Yes, you read that correctly: This woman claims these Non-GMO labels are “ruining” her shopping experience. They are just a few words slapped onto food packaging with an image of an unassuming-looking butterfly, yet somehow they are turning her trips to the supermarket into an unbearable undertaking.
What's even more outrageous, this easily frustrated individual says that people do not have a “right to know” if food is GMO because she feels that GMOs are essentially “impossible to define.” She also says these labels don’t tell us anything meaningful. That’s funny; GMOs are a huge topic of debate throughout the world and everyone on both sides seems to know exactly what people are referring to when they use the term.

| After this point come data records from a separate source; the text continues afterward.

Machine-learning estimates, not calculations

ML-r2SCAN+rVV10 run on Al(111) on V2C(111) (ζ-Fe2N structure) (remark: this method has passed no lab check, and failed one on pairs that react) finished: ideal work of separation = 3.25 J/m2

Estimated by a model fitted to DFT

Task: estimate the estimated HSE06 result for a carbon-on-oxygen substitution neighboring an arsenic-on-hafnium substitution in hafnon (HfSiO4) (remark: shallow levels aren't counted).
Answer: transition level (5+/3+) above Ev 1.85 eV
None of the values below was calculated or measured; each is a machine-learned estimate of what the named method would yield. Some random noise has been added.

Here the bulk-to-interface transfer energy (dopant energy at the best interface site minus that in the semiconductor) for a single W interstitial at the junction of Rh₂Sb (relaxed from COD 7222905) and Si (100) (remark: an idealized interface) is given by surrogate DFT-r2SCAN as -1.72 eV.
Surrogate DFT-r2SCAN | the H_i defect sitting between the amorphous Al₀.₅Ca₀.₅O₀.₉₁N₀.₂₃ film and the Si₃Ge (001) surface (remark: an idealized interface; a learned potential made the glass) | interface segregation energy | -0.7 eV
Checked the surrogate DFT-r2SCAN best-site segregation energy for Al at a site normally held by Si placed at the Mo₃Ge-on-Si (111) interface (remark: an idealized interface) and got -1.0 eV.
The surrogate DFT-r2SCAN functional places the segregation energy per dopant atom for an extra Na atom between lattice sites at the interface between BaSi and Si (100) (remark: an idealized interface) at -1.68 eV.
According to surrogate DFT-r2SCAN, the segregation energy (dopant energy at the best interface site minus that inside the semiconductor) for a single B interstitial sitting between the Zr₂Cu (relaxed from COD 1524981) film and the Si (111) surface (remark: an idealized interface) equals -3.7 eV.
Density functional theory with surrogate DFT-r2SCAN puts the segregation energy (final minus initial energy as the dopant leaves the semiconductor interior for the best interface site) for interstitial Au at the Ge (111) face beneath a layer of Ru (remark: an idealized interface) at -2.56 eV.
What does surrogate DFT-r2SCAN give for the segregation energy of the amorphous Nb₂O₅/Si (100) heterointerface hosting P substituting for Si (remark: an idealized interface; a learned potential made the glass)? about -0.7 eV.
We report the surrogate DFT-r2SCAN interface segregation energy for one Mg atom in place of a host Si atom where WGe₂ meets Si (100) (remark: an idealized interface) as -3.2 eV.
System: one Cr atom in an interstitial position at the Pt₃In/Si (110) interface (remark: an idealized interface); functional: surrogate DFT-r2SCAN; interface segregation energy: about -1.84 eV.
If surrogate DFT-r2SCAN is used for an interface between CaGe (CrB type) and Ge (110) containing the Ag_i defect (remark: an idealized interface), the resulting segregation energy (dopant energy at the best interface site minus that inside the semiconductor) is about -1.3 eV.
The segregation energy (energy change on moving the dopant from inside the semiconductor to its most stable interface site) that surrogate DFT-r2SCAN assigns to the S_Ge substitutional defect placed at the amorphous Lu₂O₃-on-Ge (100) interface (remark: an idealized interface; a learned potential made the glass) is -0.70 eV.
We report the surrogate DFT-r2SCAN bulk-to-interface segregation energy for V on SiGe (110) with Bi on a host lattice site at the interface (remark: an idealized interface) as -0.7 eV.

She might not want to know if her food contains GMOs, but plenty of other people certainly do. Why else would 3,000 brands go to the trouble of having 43,000 products verified by them? Granted, the label is not quite the same as an organic certification, but it does give peace of mind that a company has avoided GMOs in all aspects of food production. It doesn’t consider whether or not a product was exposed to chemical fertilizers or other synthetic substances like the USDA organic label does, but it’s still a good mark to look out for when deciding between two products that otherwise appear to be similar.
Consumers do indeed have a right to know what the products they are buying contain. If you don’t care whether you consume GMOs or not, that’s your right. In that case, don’t look for the label, buy whatever you want, go home and eat it and roll the dice with your health. There is no reason to get worked up over a label on packaging – unless, of course, you are being paid to make a point about it.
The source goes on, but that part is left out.